The following code example defines a Dataform repository, a release configuration, and a workflow configuration for it in the dev deployment environment:

The gitCommitish: "{{ COMMIT_SHA }}" line ties the release configuration to the specific Git commit being deployed. The COMMIT_SHA is a variable that resolves to the deployed pipeline bundle's commit SHA.
The codeCompilationConfig.pipelineConfig.path key points to a subfolder that contains pipeline assets.

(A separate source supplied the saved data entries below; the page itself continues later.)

Q: What does PET-OMat-S (machine-learned potential) give for Mg2Si2AsP3 (C2)?
A: The energy of formation is -0.4 eV per atom.

Task: estimate the GGA-PBE result for an In2GaAl2P5(11-20) slab (R3m) (8.0 Å slab).
Answer: electron affinity 4.0 eV

Task: estimate the GGA-PBEsol result for a Ga3AlP2As2(0 1 0) slab (Cm) (7.9 Å slab).
Answer: electron affinity 4.2 eV

Task: estimate the GGA-PBE result for the (010) surface of HfTiO4 (P21/m) (5.5 Å film).
Answer: electron affinity 3.8 eV

Task: estimate the vdW-DF-cx result for a rutile-type SiO2(1 0 0) slab (6.3 Å slab).
Answer: calculated band gap 4.7 eV
Experiment gives bulk SiO2 (P42/mnm) an optical gap of 8.75 eV (single crystal, 290 K, optical absorption threshold).

Task: estimate the r²SCAN+D3(BJ) result for a (1 1 0) slab of roquesite (CuInS2) (7.9 Å slab).
Answer: ionization potential 5.2 eV
In the lab, CuInS2 (I-42d) shows an ionisation energy of 5.05 eV.

Q: What does GGA-PBEsol give for Ga2AuBi3 (P6/mmm)?
A: The energy of formation is 0.1 eV per atom.

Task: estimate the MACE-MPA-0 (machine-learned potential) result for Cd2HfZrO6 (R3).
Answer: volume 13 Å³ per atom

Task: estimate the PET-OMat-S (machine-learned potential) result for an As-for-Se substitution (As_Se) (2-fold site) in LiPSe2 (Cc) (+2.4% biaxial strain in the (100) plane (indexed on the ordered cell), 1 in 16).
Answer: substitution energy 0.9 eV

Q: What does DFT-LDA give for Rb4Ca3CdCl12 (Im-3m)?
A: The volume is 28 Å³ per atom.

Q: What does GGA-PBEsol give for In4AsSb3 (P-43m)?
A: The energy of formation is -0.1 eV per atom.

Q: What does r²SCAN give for neutral antisite Li on the Ag sublattice (Li_Ag) in Li3Ag (Fm-3m) (32-atom simulation cell)?
A: The density of states within about 0.4 eV of the Fermi level is 0.356 states/eV per atom.

Q: What does GGA-PBE give for the neutral H interstitial (H_i) in InGaPAs (R3m) (-0.75% biaxial strain in the (0001) plane of the ordered structure, 28-atom supercell)?
A: The calculated widest gap near the Fermi level is 0.204 eV and the calculated gap between filled and empty levels is 0.000 eV.

Q: What does PBE0@PBE give for a zinc-blende GaN(1 1 0) slab (6.4 Å slab)?
A: The calculated smallest direct gap is 3.575 eV.
In the lab, bulk GaN (zincblende, F-43m) shows a band gap of 3.23 eV (direct, modulated photoreflectance).

Q: What does DFT-LDA give for Sc2AlInN4 (P2/m) (remark: doubtful: it includes the strain energy of another functional's geometry)?
A: The energy of formation is -1.7 eV per atom.

Q: What does MACE-MPA-0 (machine-learned potential) give for rock-salt SnSe (Fm-3m)?
A: The energy of formation is -0.4 eV per atom.
Measurements on SnSe (Pnma) find a formation enthalpy of -88.6 kJ/mol, or -0.459 eV/atom.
Simulation summary

r2SCAN+rVV10//rev-vdW-DF2 run on MoOBr2 adsorbed on Mo/N-terminated β-Mo2N(001) (remark: the same calculation in rev-vdW-DF2 missed its lab check; some starts fell apart, so it may be short-lived) finished: adsorption energy (negative if bound) = -5.04 eV, formation energy (against Mo(s), HBr(g), H2O(g) and H2(g)) = -4.25 eV
scalar-relativistic Hartree-Fock run on isolated neutral H–Pd diatomic system, lowest state found, E(AB) − E(A) − E(B) (remark: not checked against measurements) finished: interaction energy (1.2 Å apart) = 0.200 eV, interaction energy (1.3 Å apart) = -0.742 eV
Computed values

DFT-PBEsol gives Cu10Zn8InSn (I4/mmm) (remark: doubtful: the cell and its end members may not have kept one structure) an energy of mixing from Cu5Zn4In and Cu5Zn4Sn in the P4/mmm structure of -0.685 meV/atom.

Within r2SCAN+rVV10, initially bare wurtzite ZnO(10-10), after adsorbing 8.9 HF per nm² (1.34 nm² cell) (remark: a rebuilt layer, which a real surface needn't reach; from a provisional projection) is found to have an average ICOHP of the H-O bonds for added H coordinated to 1 O of -9.16 eV and an ICOBI-derived mean bond order of H–O bonds formed by added H having 1 O in the first coordination shell of 0.73.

DFT results

## NaCa$_2$AsO (P4/mmm)
MACE-MPA-0+D3(BJ) (machine-learned potential) results
remark: without LO-TO splitting
maximum zone-center phonon frequency (no LO-TO splitting): 456 cm^-1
First-principles data

Task: estimate the PBEsol ΔSCF on r2SCAN+rVV10 geometries result for an In atom (in CH3In; bonded to C, and to Ta of the surface) of reacted InMe3 (split into CH3In (on Ta) and 2 × CH3 (on Ta)) on TaN(100) (cubic, clean, distorted) (surface coverage 0.65 nm⁻²) (remark: its lab check passed, but had no case like this; the thin slab distorts; the surface is metastable, as it has a lower form; the slab is probably too thin, so it may be 0.4 eV off; its calibration, in a metal, may not carry over; other products may be lower).
Answer: In 3d5/2 core-electron binding energy (CEBE) from E$_F$ on a scale anchored to one measured line 445.00 eV

Task: estimate the TASK result for O-deficient site (V_O) with 2 H added, close to the a-Al$_2$O$_3$/a-In$_3$GaZn$_2$O$_8$ interface (within non-crystalline Al$_2$O$_3$, 5.2 Å from interface no. 1) (remark: one site in one model; a metastable level in HSE06; the same calculation in HSE06 missed its lab check).
Answer: thermodynamic charge-state transition energy (+1/0) measured from the valence band top of amorphous In$_3$GaZn$_2$O$_8$ 0.51 eV

Q: What does optB88-vdW//rev-vdW-DF2 give for SiH$_2$I* dissociation to SiH$_2$* + I* on Ni-terminated δ-Ni$_2$Si(100) (cell axes ordered b < a < c) (remark: not checked against measurements; a pose with a barely broken bond is lower)?
A: The energy change of the surface reaction, each species adsorbed on its own is -0.23 eV.

Task: estimate the transition-state theory on optB88-vdW//r2SCAN+rVV10 result for the reaction Ru(dmbd)(CO)3 → Ru(dmbd)(CO)2* + CO* (Ru(dmbd)(CO)3 = tricarbonyl(2,3-dimethylbutadiene)ruthenium) at a full inhibitor layer of butylphosphonic acid (bound by BuPO3H2 → PC4H10O3* + ½ H2; 5.7 per nm²), less one molecule per cell, on clean (0001) facet of Ru (10 Pa gas pressure, 1.57 nm² cell) (remark: not checked against measurements; from a constrained structure, not a true saddle; the reference layer relaxed to a lower form; the top may be a constrained point on the way into the layer; with estimated vibrations).
Answer: log k (base 10, k in s⁻¹) for the surface reaction from the adsorbed state at 250 °C -16.5

Task: estimate the r2SCAN with HSE06 band edges result for Cu on B's site in c-BAs (in the growth that favours it most, with chemical potentials relative to the elements of -0.09 eV for Cu and -0.24 eV for B) (remark: not checked against measurements).
Answer: formation energy at the VBM for charge state 0 2.25 eV and formation energy at the VBM for charge state -2 4.30 eV

Q: What does RPBE give for the (312) twin in MnP-type NiSi (remark: not checked against measurements; a lower structure may exist)?
A: The interfacial energy of the grain boundary is 0.951 J/m2.

Task: estimate the r2SCAN-D4 on a saddle from the learned potential OrbMol-v2 result for the metathesis reaction RhF$_6$ + SiH$_2$Cl$_2$ → RhClF$_5$ + SiH$_2$ClF in the gas phase (remark: not checked against measurements; DFT didn't confirm this saddle).
Answer: transition-state electronic energy relative to the separated reactants (quartet path) 20.9 kJ/mol

Q: What does r2SCAN+rVV10 give for hexagonal 2H-MoSe$_2$ (P63/mmc) with Se sites 2.08% occupied by Cl (6.7×10²⁰ dopants/cm³) (bulk layered crystal, periodic array of neutral dopants, at the undoped r2SCAN+rVV10 lattice, site symmetry 3m) (remark: not checked against measurements)?
A: The average Cl nearest-neighbor distance is 2.501 Å, the Cl displacement from the substitutional site is 0.07 Å and the mean undoped-host bond length at the substitution site is 2.530 Å.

Computed values

According to r²SCAN, rhombohedral SrSc(BO3)2 [#148] has an interband ε2 (3 eV) of 0.01 and an interband ε2 (5 eV) of 0.32.
According to r2SCAN+rVV10, Ag2MnAsSe4 [I-4] has an electrons per atom (filled shells, Ag 4d) of 9.8, a band centre from the Fermi level (filled shells, Ag 4d) of -3.73 eV, an electrons per atom (filled shells, Mn 3d) of 5.4, a band centre from the Fermi level (filled shells, Mn 3d) of -3.05 eV, an electrons per atom (filled shells, As 4s) of 1.8 and a band centre from the Fermi level (filled shells, As 4s) of -11.49 eV.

Simulation summary

* HfSeO, freestanding sheet: HSE06@PBE (remark: doubtful) ionization potential 3.9 eV
* hexagonal zinc(II) sulfide (P6_3mc, hexagonal), started as P63mc (form 1): PET-OMat-S (machine-learned potential) V/N 20 A^3/atom; vs measured: ZnS (16-layer polytype, P63mc): volume = 19.78 Å³/atom (diffraction)
* orthorhombic FeCo3 (Cmmm, orthorhombic): revTPSS magnetization M 1.9 μB/atom
* hexagonal PrMn3C2 (P6/mmm, hexagonal), on the lattice of PrRu3C2: LDA spin polarisation in the vicinity of the Fermi level 20.88 %, largest single-site spin moment (m_max) 1.373 μB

Compound  Space group  Case  Theory  Remark  Result
Co₆NiSn₂Si₂  P3m1, trigonal  -  PBEsol+DMFT  -  maximum PM-phase persistent d-shell moment 0.735 Bohr magnetons; largest instantaneous d-shell magnetic moment 1.553 Bohr magnetons; effective mass enhancement 1.743
In2B3N5  I-4m2  at 8 GPa  r²SCAN  -  (V − V_0)/V_0 -3.001 %
VReFe₄  F4̄3m, cubic  -  vdW-DF2  -  magnetic moment 0.8 μ_B/atom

In this way, you can keep multiple Dataform pipelines in a single repository.
Setting releaseCompilationResult to auto in the definition of the releaseConfig instructs Orchestration Pipelines to trigger a Dataform compilation after the releaseConfig resource is created or updated with the new gitCommitish:
1. The framework first upserts (updates or creates) the releaseConfig resource to point to the specified commit.
2. Then, because of the auto setting, it calls the Dataform API to create a new Compilation Result based on the code at that commit.
3. The releaseConfig is updated again to point to the newly created Compilation Result ID, making that version the "live" one.

environments:
  dev:
    project: example-project
    region: us-central1
    composer_environment: example-runner-environment
    artifact_storage:
      bucket: example-bucket
      path_prefix: initialized-artifact-bucket
    pipelines:
      - source: initialized-pipeline.yaml
      - source: dataform_local_pipeline.yaml
      - source: dataform_service_pipeline.yaml
    resources:
      - name: {{ repository_name }}
        type: dataform.repository
        definition:
          labels:
            bigquery-deployment: preview
      - type: dataform.repository.releaseConfig
        name: subfolder-release
        parent: {{ repository_name }}
        definition:
          gitCommitish: {{ COMMIT_SHA }}
          releaseCompilationResult: auto
          codeCompilationConfig:
            pipelineConfig:
              pipelineType: DATAFORM
              path: weather_dataform
      - type: dataform.repository.workflowConfig
        name: {{ workflow_config_name }}
        parent: {{ repository_name }}
        definition:
          releaseConfig: subfolder-release
          invocationConfig:
            serviceAccount: {{ service_account }}
    variables:
      service_account: example-account@example-project.iam.gserviceaccount.com
      network_uri: projects/example-project/global/networks/default
      subnetwork_uri: projects/example-project/regions/us-central1/subnetworks/default
      region: us-central1
      repository_name: weather-aggregation-repo
      workflow_config_name: updated-subfolder-workflow

An example pipeline action that runs a workflow with the created workflow configuration:

modelVersion: '1.0'
pipelineId: dataform_service_pipeline
description: Updated run Dataform pipeline via Dataform Service
runner: airflow
owner: data-eng-team

defaults:
  projectId: {{ project }}
  location: {{ region }}
  executionConfig:
    retries: 1

actions:
  - pipeline:
      name: run_dataform_service
      framework:
        dataform:
          dataformService:
            location: {{ region }}
            projectId: {{ project }}
            repositoryId: {{ repository_name }}
            workflowInvocation:
              workflowConfig: projects/{{ project }}/locations/{{ region }}/repositories/{{
                repository_name }}/workflowConfigs/{{ workflow_config_name }}
  - python:
      name: fibonacci_python
      mainFilePath: scripts/fibonacci.py
      pythonCallable: fibonacciTen
      engine:
        local: {}
  - sql:
      name: dummy_bq_query
      engine:
        bigquery:
          location: {{ region }}
      query:
        inline: 'SELECT COUNT(*) FROM `{{ project }}.weather_data.sensor_readings`'
tags:
  - job:datacloud:vscode